The artists who signed the Ricordi posters for the Mele company are the greatest representatives of Italian poster art between the nineteenth and twentieth centuries:
A. Beltrame, P.L. Caldanzano, L. Cappiello, S. De Stefano, M. Dudovich, F. Laskoff, G. E. Malerba, A. L. Mauzan, A. Mazza, L. Metlicovitz, E. Sacchetti, A. Terzi, A. Villa.

The Mele posters are unanimously considered among the most interesting advertising posters of Italian production between the two centuries. The first fact that emerges when observing them is that the privileged object of advertising representation is fashion in all its seasonal variations.

The Magazzini Mele immediately stood out for their modern structure which was based on a wide variety of items (over a thousand). From clothing, linen, furniture, gift items, perfumery to the production of watches and champagne from the Mele winery.

The Mele brothers saw poster art as an effective advertising tool. They did not neglect the technical creation of the posters, establishing a long-lasting relationship with the Officine Grafiche Ricordi of Milan which already had the most modern technologies at its disposal.
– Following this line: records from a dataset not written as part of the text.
Cu 6.294 3.774 7.345
Cu 8.812 3.776 7.341
Cu 3.776 6.295 7.341
Cu 6.294 6.297 7.345
Cu 8.812 6.295 7.341
Cu 1.259 1.258 7.351
Cu 3.783 1.258 7.353
Cu 6.294 1.254 7.376
Cu 8.805 1.258 7.353
Cu 1.259 3.774 7.354
Cu 1.259 6.298 7.354
Cu 1.259 8.812 7.35
Cu 3.783 8.813 7.353
Cu 6.294 8.817 7.376
Cu 8.805 8.813 7.353
Cu 0.018 0 9.083
Cu 2.5 0 9.083
Cu 0.004 2.514 9.079
Cu 2.514 2.514 9.079
Cu 4.999 2.56 9.108
Cu 7.59 2.56 9.108
Cu 2.521 5.036 9.071
Cu 5.036 5.035 9.073
Cu 7.553 5.036 9.072
Cu 10.068 5.035 9.071
Cu 4.999 7.511 9.108
Cu 7.59 7.511 9.108
Cu 0.004 7.557 9.079
Cu 2.514 7.557 9.079
Cu 4.97 0 9.153
Cu 7.619 0 9.153
Sn 6.294 1.466 11.054
Sn 6.294 8.604 11.053

A slab (Cu80Sn2), relaxed in RPBE with the first 32 atoms held:
82
Lattice="10.3891 0 0 0 10.3891 0 0 0 26.409" pbc="T T F"
Cu 0 0 2.063
Cu 2.598 0 2.063
Cu 5.194 0 2.063
Cu 7.792 0 2.063
Cu 0 2.598 2.063
Cu 2.598 2.598 2.063
Cu 5.194 2.598 2.063
Cu 7.792 2.598 2.063
Cu 0 5.194 2.063
Cu 2.598 5.194 2.063
Cu 5.194 5.194 2.063
Cu 7.792 5.194 2.063
Cu 0 7.792 2.063
Cu 2.598 7.792 2.063
Cu 5.194 7.792 2.063
Cu 7.792 7.792 2.063
Cu 1.299 1.299 3.9
Cu 3.896 1.299 3.9
Cu 6.493 1.299 3.9
Cu 9.091 1.299 3.9
Cu 1.299 3.896 3.9
Cu 3.896 3.896 3.9
Cu 6.493 3.896 3.9
Cu 9.091 3.896 3.9
Cu 1.299 6.493 3.9
Cu 3.896 6.493 3.9
Cu 6.493 6.493 3.9
Cu 9.091 6.493 3.9
Cu 1.299 9.091 3.9
Cu 3.896 9.091 3.9
Cu 6.493 9.091 3.9
Cu 9.091 9.091 3.9
Cu -0.001 0 5.736
Cu 2.598 0 5.736
Cu 5.197 0 5.748
Cu 7.789 0 5.748
Cu 0.003 2.597 5.731
Cu 2.595 2.597 5.731
Cu 5.196 2.595 5.739
Cu 7.79 2.595 5.739
Cu 0.005 5.195 5.731
Cu 2.592 5.195 5.731
Cu 5.193 5.195 5.731
Cu 7.793 5.195 5.731
Cu 0.003 7.792 5.731
Cu 2.595 7.792 5.731
Cu 5.196 7.794 5.739
Cu 7.79 7.794 5.739
Cu 1.299 1.298 7.57
Cu 3.907 1.296 7.579
Cu 6.493 1.292 7.595
Cu 9.08 1.296 7.579
Cu 1.299 3.893 7.574
Cu 3.898 3.892 7.566
Cu 6.493 3.891 7.569
Cu 9.088 3.892 7.566
Cu 1.299 6.497 7.574
Cu 3.898 6.497 7.566
Cu 6.493 6.499 7.569
Cu 9.088 6.498 7.566
Cu 1.299 9.091 7.57
Cu 3.907 9.093 7.579
Cu 6.493 9.098 7.595
Cu 9.08 9.093 7.579
Cu 0.019 0 9.347
Cu 2.578 0 9.347
Cu 0.004 2.594 9.343
Cu 2.593 2.594 9.343
Cu 2.6 5.195 9.335
Cu 5.194 5.195 9.333
Cu 7.793 5.195 9.333
Cu 10.387 5.195 9.335
Cu 0.004 7.796 9.343
Cu 2.593 7.796 9.343
Cu 5.13 0 9.438
Cu 7.857 0 9.438
Cu 5.163 2.635 9.389
Cu 7.824 2.635 9.389
Cu 5.163 7.755 9.389
Cu 7.824 7.755 9.389
Sn 6.493 1.493 11.386
Sn 6.493 8.896 11.385

A slab (Cu80Sn2), relaxed in PBEsol with the first 32 atoms held:
82
Lattice="10.08 0 0 0 10.08 0 0 0 25.623" pbc="T T F"
Cu 0 0 2.002
Cu 2.52 0 2.002
Cu 5.04 0 2.002
Cu 7.56 0 2.002
Cu 0 2.52 2.002
Cu 2.52 2.52 2.002
Cu 5.04 2.52 2.002
Cu 7.56 2.52 2.002
Cu 0 5.04 2.002
Cu 2.52 5.04 2.002
Cu 5.04 5.04 2.002
Cu 7.56 5.04 2.002
Cu 0 7.56 2.002
Cu 2.52 7.56 2.002
Cu 5.04 7.56 2.002
Cu 7.56 7.56 2.002
Cu 1.26 1.26 3.783
Cu 3.78 1.26 3.783
Cu 6.3 1.26 3.783
Cu 8.82 1.26 3.783
Cu 1.26 3.78 3.783
Cu 3.78 3.78 3.783
Cu 6.3 3.78 3.783
Cu 8.82 3.78 3.783
Cu 1.26 6.3 3.783
Cu 3.78 6.3 3.783
Cu 6.3 6.3 3.783
Cu 8.82 6.3 3.783
Cu 1.26 8.82 3.783
Cu 3.78 8.82 3.783
Cu 6.3 8.82 3.783
Cu 8.82 8.82 3.783
Cu 0 0 5.567
Cu 2.521 0 5.567
Cu 5.044 0 5.578
Cu 7.556 0 5.578
Cu 0.003 2.52 5.563
Cu 2.517 2.52 5.563
Cu 5.042 2.518 5.57
Cu 7.558 2.518 5.57
Cu 0.006 5.04 5.562
Cu 2.515 5.04 5.562
Cu 5.04 5.04 5.563
Cu 7.56 5.04 5.562
Cu 0.003 7.561 5.563
Cu 2.517 7.561 5.563
Cu 5.042 7.563 5.57
Cu 7.558 7.563 5.57
Cu 3.78 3.78 7.342
Cu 6.3 3.777 7.347
Cu 8.82 3.78 7.342
Cu 3.78 6.301 7.342
Cu 6.3 6.303 7.347
Cu 8.82 6.301 7.342
Cu 1.26 1.26 7.35
Cu 3.787 1.26 7.354
Cu 6.3 1.255 7.376
Cu 8.813 1.26 7.354
Cu 1.26 3.777 7.353
Cu 1.26 6.303 7.353
Cu 1.26 8.82 7.35
Cu 3.787 8.82 7.354
Cu 6.3 8.825 7.376
Cu 8.813 8.82 7.354
Cu 0.017 0 9.079
Cu 2.503 0 9.08
Cu 0.004 2.516 9.076
Cu 2.516 2.516 9.076
Cu 5.004 2.563 9.108
Cu 7.596 2.563 9.107
Cu 2.523 5.04 9.068
Cu 5.041 5.04 9.072
Cu 7.56 5.04 9.072
Cu 10.077 5.04 9.068
Cu 5.004 7.517 9.108
Cu 7.596 7.517 9.107
Cu 0.004 7.564 9.076
Cu 2.516 7.564 9.076
Cu 4.975 0 9.151
Cu 7.625 0 9.151
Sn 6.3 1.466 11.044
Sn 6.3 8.614 11.044

A slab (Cu80Sn3), relaxed in r2SCAN+rVV10 with the first 32 atoms held:
83
Lattice="10.0709 0 0 0 10.0709 0 0 0 25.6" pbc="T T F"
Cu 0 0 2
Cu 2.518 0 2
Cu 5.035 0 2
Cu 7.553 0 2
Cu 0 2.518 2
Cu 2.518 2.518 2
Cu 5.035 2.518 2
Cu 7.553 2.518 2
Cu 0 5.035 2
Cu 2.518 5.035 2
Cu 5.035 5.035 2
Cu 7.553 5.035 2
Cu 0 7.553 2
Cu 2.518 7.553 2
Cu 5.035 7.553 2
Cu 7.553 7.553 2
Cu 1.259 1.259 3.78
Cu 3.777 1.259 3.78
Cu 6.294 1.259 3.78
Cu 8.812 1.259 3.78
Cu 1.259 3.777 3.78
Cu 3.777 3.777 3.78
Cu 6.294 3.777 3.78
Cu 8.812 3.777 3.78
Cu 1.259 6.294 3.78
Cu 3.777 6.294 3.78
Cu 6.294 6.294 3.78
Cu 8.812 6.294 3.78
Cu 1.259 8.812 3.78
Cu 3.777 8.812 3.78
Cu 6.294 8.812 3.78
Cu 8.812 8.812 3.78
Cu 2.517 -0.001 5.564
Cu 5.037 0.002 5.571
Cu 2.515 2.521 5.566
Cu 5.037 2.517 5.58
Cu 7.551 2.517 5.57
Cu 10.069 2.521 5.56
Cu 2.517 5.036 5.566
Cu 5.033 5.038 5.566
Cu 7.554 5.036 5.564
Cu 10.068 5.037 5.563
Cu 0.005 7.548 5.564
Cu 7.556 7.55 5.556
Cu 2.516 7.556 5.563
Cu 5.033 7.555 5.56
Cu 0.003 10.068 5.556
Cu 7.555 10.069 5.561
Cu 1.26 1.259 7.342
Cu 8.809 1.261 7.34
Cu 1.255 3.778 7.345
Cu 3.776 6.299 7.345
Cu 6.294 6.294 7.342
Cu 6.293 8.816 7.34
Cu 8.817 8.807 7.333
Cu 3.778 1.258 7.354
Cu 6.297 1.257 7.364
Cu 3.777 3.776 7.357
Cu 6.295 3.775 7.353
Cu 8.798 3.771 7.358
Cu 1.26 6.293 7.357
Cu 8.807 6.285 7.35
Cu 1.268 8.817 7.35
Cu 3.783 8.826 7.358
Cu 0.008 0.001 9.071
Cu 0 2.517 9.075
Cu 2.468 2.545 9.109
Cu 5.01 2.544 9.115
Cu 7.595 2.507 9.15
Cu 2.51 5.043 9.084
Cu 10.067 5.029 9.082
Cu 5.008 5.086 9.109
Cu 7.565 5.057 9.114
Cu 7.552 7.546 9.071
Cu 2.524 7.557 9.082
Cu 5.037 7.554 9.075
Cu 10.069 7.555 9.07
Cu 5.046 10.029 9.15
Cu 7.606 10.018 9.081
Cu 2.497 10.059 9.114
Sn 3.627 1.302 11.082
Sn 6.251 3.928 11.082
Sn 6.584 0.971 11.184

A slab (Cu80Sn3), relaxed in RPBE with the first 32 atoms held:
83
Lattice="10.3891 0 0 0 10.3891 0 0 0 26.409" pbc="T T F"
Cu 0 0 2.063
Cu 2.598 0 2.063
Cu 5.194 0 2.063
Cu 7.792 0 2.063
Cu 0 2.598 2.063
Cu 2.598 2.598 2.063
Cu 5.194 2.598 2.063
Cu 7.792 2.598 2.063
Cu 0 5.194 2.063
Cu 2.598 5.194 2.063
Cu 5.194 5.194 2.063
Cu 7.792 5.194 2.063
Cu 0 7.792 2.063
Cu 2.598 7.792 2.063
Cu 5.194 7.792 2.063
Cu 7.792 7.792 2.063
Cu 1.299 1.299 3.9
Cu 3.896 1.299 3.9
Cu 6.493 1.299 3.9
Cu 9.091 1.299 3.9
Cu 1.299 3.896 3.9
Cu 3.896 3.896 3.9
Cu 6.493 3.896 3.9
Cu 9.091 3.896 3.9
Cu 1.299 6.493 3.9
Cu 3.896 6.493 3.9
Cu 6.493 6.493 3.9
Cu 9.091 6.493 3.9
Cu 1.299 9.091 3.9
Cu 3.896 9.091 3.9
Cu 6.493 9.091 3.9
Cu 9.091 9.091 3.9
Cu 2.597 -0.001 5.736
Cu 5.196 0.001 5.743
Cu 2.595 2.6 5.738
Cu 7.791 2.596 5.743
Cu 10.387 2.6 5.732
Cu 2.597 5.195 5.737
Cu 5.192 5.197 5.738
Cu 7.793 5.195 5.736
Cu 10.385 5.196 5.735
Cu 0.005 7.787 5.736
Cu 2.596 7.796 5.735
Cu 5.192 7.794 5.732
Cu 7.795 7.789 5.728
Cu 0.004 10.386 5.728
Cu 7.794 10.387 5.734
Cu 5.196 2.596 5.753
Cu 1.302 1.299 7.567
Cu 3.901 1.299 7.579
Cu 6.496 1.297 7.593
Cu 9.084 1.301 7.569
Cu 1.296 3.896 7.57
Cu 3.898 3.894 7.583
Cu 6.493 3.891 7.579
Cu 9.073 3.888 7.585
Cu 1.3 6.492 7.579
Cu 3.897 6.496 7.57
Cu 6.493 6.49 7.567
Cu 9.084 6.481 7.575
Cu 1.311 9.097 7.575
Cu 3.904 9.108 7.585
Cu 6.491 9.098 7.57
Cu 9.094 9.088 7.559
Cu 0.01 0 9.336
Cu 0.003 2.596 9.34
Cu 2.588 5.204 9.35
Cu 10.383 5.187 9.349
Cu 2.605 7.797 9.349
Cu 5.196 7.79 9.34
Cu 7.792 7.782 9.336
Cu 10.388 7.793 9.338
Cu 2.55 2.624 9.387
Cu 5.167 2.626 9.395
Cu 7.835 2.587 9.438
Cu 5.168 5.242 9.388
Cu 7.8 5.211 9.393
Cu 5.205 10.346 9.438
Cu 7.845 10.336 9.367
Cu 2.581 10.382 9.394
Sn 3.757 1.355 11.412
Sn 6.44 4.036 11.412
Sn 6.775 1.018 11.519

A slab (Cu80Sn3), relaxed in PBEsol with the first 32 atoms held:
83
Lattice="10.08 0 0 0 10.08 0 0 0 25.623" pbc="T T F"
Cu 0 0 2.002
Cu 2.52 0 2.002
Cu 5.04 0 2.002
Cu 7.56 0 2.002
Cu 0 2.52 2.002
Cu 2.52 2.52 2.002
Cu 5.04 2.52 2.002
Cu 7.56 2.52 2.002
Cu 0 5.04 2.002
Cu 2.52 5.04 2.002
Cu 5.04 5.04 2.002
Cu 7.56 5.04 2.002
Cu 0 7.56 2.002
Cu 2.52 7.56 2.002
Cu 5.04 7.56 2.002
Cu 7.56 7.56 2.002
Cu 1.26 1.26 3.783
Cu 3.78 1.26 3.783
Cu 6.3 1.26 3.783
Cu 8.82 1.26 3.783
Cu 1.26 3.78 3.783
Cu 3.78 3.78 3.783
Cu 6.3 3.78 3.783
Cu 8.82 3.78 3.783
Cu 1.26 6.3 3.783
Cu 3.78 6.3 3.783
Cu 6.3 6.3 3.783
Cu 8.82 6.3 3.783
Cu 1.26 8.82 3.783
Cu 3.78 8.82 3.783
Cu 6.3 8.82 3.783
Cu 8.82 8.82 3.783
Cu 2.52 -0.001 5.566
Cu 5.042 0.002 5.573
Cu 2.518 2.522 5.568
Cu 5.042 2.518 5.582
Cu 7.558 2.518 5.573
Cu 10.078 2.522 5.564
Cu 2.519 5.041 5.568
Cu 5.038 5.042 5.569
Cu 7.561 5.04 5.566
Cu 10.076 5.041 5.566
Cu 0.005 7.555 5.566
Cu 2.519 7.564 5.566
Cu 5.038 7.562 5.564
Cu 7.562 7.557 5.559
Cu 0.004 10.078 5.559
Cu 7.562 10.078 5.565
Cu 1.262 1.26 7.345
Cu 8.816 1.261 7.345
Cu 1.255 3.781 7.346
Cu 3.779 6.305 7.346
Cu 6.3 6.298 7.345
Cu 6.299 8.824 7.345
Cu 8.825 8.815 7.336
Cu 3.782 1.259 7.356
Cu 6.304 1.257 7.369
Cu 3.78 3.78 7.357
Cu 6.301 3.778 7.356
Cu 8.805 3.773 7.361
Cu 1.261 6.299 7.357
Cu 8.815 6.291 7.352
Cu 1.27 8.825 7.352
Cu 3.787 8.835 7.361
Cu 0.01 0.001 9.072
Cu 0.001 2.518 9.076
Cu 2.47 2.55 9.109
Cu 5.014 2.546 9.11
Cu 2.512 5.048 9.082
Cu 10.076 5.033 9.079
Cu 5.01 5.091 9.109
Cu 7.571 5.061 9.117
Cu 2.527 7.564 9.079
Cu 5.042 7.559 9.076
Cu 7.559 7.55 9.072
Cu 10.079 7.561 9.068
Cu 7.616 10.024 9.087
Cu 2.5 10.069 9.117
Cu 7.604 2.508 9.155
Cu 5.052 10.037 9.155
Sn 3.632 1.314 11.072
Sn 6.245 3.928 11.072
Sn 6.585 0.976 11.177

A slab (Cu80Sn4), relaxed in r2SCAN+rVV10 with the first 32 atoms held:
84
Lattice="10.0709 0 0 0 10.0709 0 0 0 25.6" pbc="T T F"
Cu 0 0 2
Cu 2.518 0 2
Cu 5.035 0 2
Cu 7.553 0 2
Cu 0 2.518 2
Cu 2.518 2.518 2
Cu 5.035 2.518 2
Cu 7.553 2.518 2
Cu 0 5.035 2
Cu 2.518 5.035 2
Cu 5.035 5.035 2
Cu 7.553 5.035 2
Cu 0 7.553 2
Cu 2.518 7.553 2
Cu 5.035 7.553 2
Cu 7.553 7.553 2
Cu 1.259 1.259 3.78
Cu 3.777 1.259 3.78
Cu 6.294 1.259 3.78
Cu 8.812 1.259 3.78
Cu 1.259 3.777 3.78
Cu 3.777 3.777 3.78
Cu 6.294 3.777 3.78
Cu 8.812 3.777 3.78
Cu 1.259 6.294 3.78
Cu 3.777 6.294 3.78
Cu 6.294 6.294 3.78
Cu 8.812 6.294 3.78
Cu 1.259 8.812 3.78
Cu 3.777 8.812 3.78
Cu 6.294 8.812 3.78
Cu 8.812 8.812 3.78
Cu 0 5.036 5.548
Cu 0 0 5.558
Cu 2.52 0 5.567
Cu 5.035 0 5.586
Cu 7.551 0 5.567
Cu 0 2.521 5.551
Cu 2.522 2.514 5.562
Cu 5.035 2.515 5.567
Cu 7.549 2.514 5.562
Cu 2.515 5.035 5.551
Cu 5.035 5.036 5.558
Cu 7.556 5.035 5.551
Cu 0 7.55 5.551
Cu 2.522 7.557 5.562
Cu 5.035 7.556 5.567
Cu 7.549 7.557 5.562
Cu 1.262 1.26 7.337
Cu 8.809 1.259 7.337
Cu 1.256 3.779 7.332
Cu 3.776 3.774 7.337
Cu 6.295 3.774 7.337
Cu 8.815 3.779 7.332
Cu 1.257 6.292 7.332
Cu 3.776 6.297 7.337
Cu 6.295 6.297 7.337
Cu 8.815 6.292 7.332
Cu 1.262 8.812 7.337
Cu 8.809 8.812 7.337
Cu 3.782 1.253 7.372
Cu 6.289 1.253 7.371
Cu 3.782 8.818 7.371
Cu 6.288 8.818 7.371
Cu 0 0 9.067
Cu 2.455 0.001 9.13
Cu 7.616 0 9.13
Cu 0 2.515 9.073
Cu 2.469 2.567 9.084
Cu 5.035 2.581 9.13
Cu 7.601 2.567 9.084
Cu 0.001 5.036 9.063
Cu 2.521 5.036 9.073
Cu 5.036 5.035 9.067
Cu 7.551 5.036 9.073
Cu 2.469 7.505 9.085
Cu 5.035 7.49 9.13
Cu 7.602 7.505 9.084
Cu 0 7.556 9.072
Cu 5.036 0 9.178
Sn 3.528 1.509 11.147
Sn 6.542 1.507 11.146
Sn 3.529 8.564 11.147
Sn 6.544 8.563 11.148
A periodic cell (N32O16Si32Zn, charge -3, atomic moments summing to 0.4 μB), relaxed in r2SCAN:
81
Lattice="8.8846 -5.5009 0 -8.8846 -5.5009 0 0 -5.5009 -9.712" pbc="T T T"
Si 2.907 -12.968 -9.7
Si -2.908 -12.85 -9.698
Si -7.247 -10.16 -9.708
Si 1.644 -10.185 -9.711
Si -1.527 -10.1 -9.709
O 4.467 -12.499 -9.58
O 0.036 -15.322 -9.51
O 0.072 -9.801 -9.498
N -2.509 -14.392 -8.974
N -6.952 -11.703 -8.961
N 1.959 -11.707 -8.979
N -1.897 -11.627 -8.978
N 6.957 -11.642 -8.971
N -6.262 -8.979 -8.971
N -2.47 -8.88 -8.985
N 2.604 -8.935 -8.971
Zn -4.426 -11.509 -7.673
Si 1.623 -11.846 -7.291
Si -1.577 -11.717 -7.283
Si 2.906 -9.053 -7.282
Si -3.239 -8.994 -7.321
Si 6.03 -8.991 -7.293
Si -1.599 -6.302 -7.283
Si 1.577 -6.272 -7.272
Si -5.536 -9.119 -7.21
O 0.009 -11.977 -7.052
O 4.476 -9.348 -6.951
O -0.01 -6.571 -7.049
N 2.542 -13.069 -6.609
N 2.011 -10.32 -6.565
N 6.934 -10.271 -6.553
N -2.333 -13.059 -6.482
N -6.851 -10.3 -6.537
N -2.092 -10.232 -6.549
N 2.398 -7.597 -6.505
N -2.536 -7.506 -6.533
O -4.672 -8.975 -5.647
Si -5.75 -7.631 -4.985
Si 1.614 -10.26 -4.891
Si -1.602 -10.108 -4.907
Si 2.849 -7.46 -4.861
Si -2.889 -7.384 -4.86
Si 6.053 -7.406 -4.86
Si -1.548 -4.658 -4.886
Si 1.62 -4.665 -4.886
O 0.013 -9.924 -4.726
O 4.449 -7.177 -4.689
O 0.027 -4.39 -4.678
O -4.379 -6.881 -4.403
N 2.018 -11.751 -4.166
N -2.02 -11.602 -4.108
N 2.479 -8.964 -4.103
N 6.451 -8.901 -4.097
N -2.382 -8.842 -4.065
N 2.002 -6.184 -4.096
N -1.898 -6.148 -4.107
N -6.518 -8.904 -4.033
Si -7.304 -6.354 -2.523
Si 7.288 -6.265 -2.458
Si 2.887 -9.118 -2.439
Si -2.827 -8.993 -2.428
Si -1.516 -6.297 -2.439
Si 1.646 -6.335 -2.427
Si -2.826 -3.556 -2.435
Si 2.844 -3.554 -2.436
O -0.024 -12.059 -2.286
O -4.426 -9.26 -2.251
O 4.481 -9.385 -2.228
O 0.064 -6.588 -2.204
N 1.99 -10.369 -1.687
N -1.977 -10.287 -1.665
N -6.578 -7.635 -1.656
N 2.509 -7.613 -1.677
N 6.415 -7.535 -1.699
N -1.889 -4.78 -1.681
N -2.349 -7.552 -1.635
N 2.059 -4.863 -1.648
O -4.469 -6.98 -0.373
Si 2.864 -1.907 -0.057
Si 7.333 -4.631 -0.008
Si -2.847 -1.89 -0.018

A periodic cell (N32O16Si32Zn, charge -1, atomic moments summing to 0.5 μB), relaxed in r2SCAN:
81
Lattice="8.8846 -5.5009 0 -8.8846 -5.5009 0 0 -5.5009 -9.712" pbc="T T T"
Si -7.252 -10.13 -9.703
Si -1.587 -10.124 -9.702
Si -2.856 -7.415 -9.71
O -4.421 -12.66 -9.565
O 0.042 -15.356 -9.482
O 4.462 -12.512 -9.537
O 0.004 -9.851 -9.483
N -2.444 -14.424 -8.967
N -6.884 -11.671 -8.966
N -1.96 -11.664 -8.966
N 1.954 -11.679 -8.971
N 6.968 -11.672 -8.969
N 2.492 -8.929 -8.967
N 2.559 -14.415 -8.947
N -2.512 -8.906 -8.945
Zn -4.419 -11.121 -8.004
Si -1.562 -11.77 -7.28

Season after season, the posters of the Mele company aroused admiration for the creative originality and beauty of their visual language, offering a mass audience the refined and captivating image of the aristocratic world of the past.

Looking at the advertised images, the consumer identifies in Mele clothing products a way to indirectly enjoy the lifestyle of good society, beyond the distance and inaccessibility of the boxes of the Opera House and aristocratic parties. Casa Mele's ingenious advertising stunts reveal the "trick" of using images that represent a socially elevated world as a technique to attract consumers. In the figurative text of the poster the spectator becomes part of universes that belong to cultures and classes that are not always his own but which he can symbolically access thanks to taste.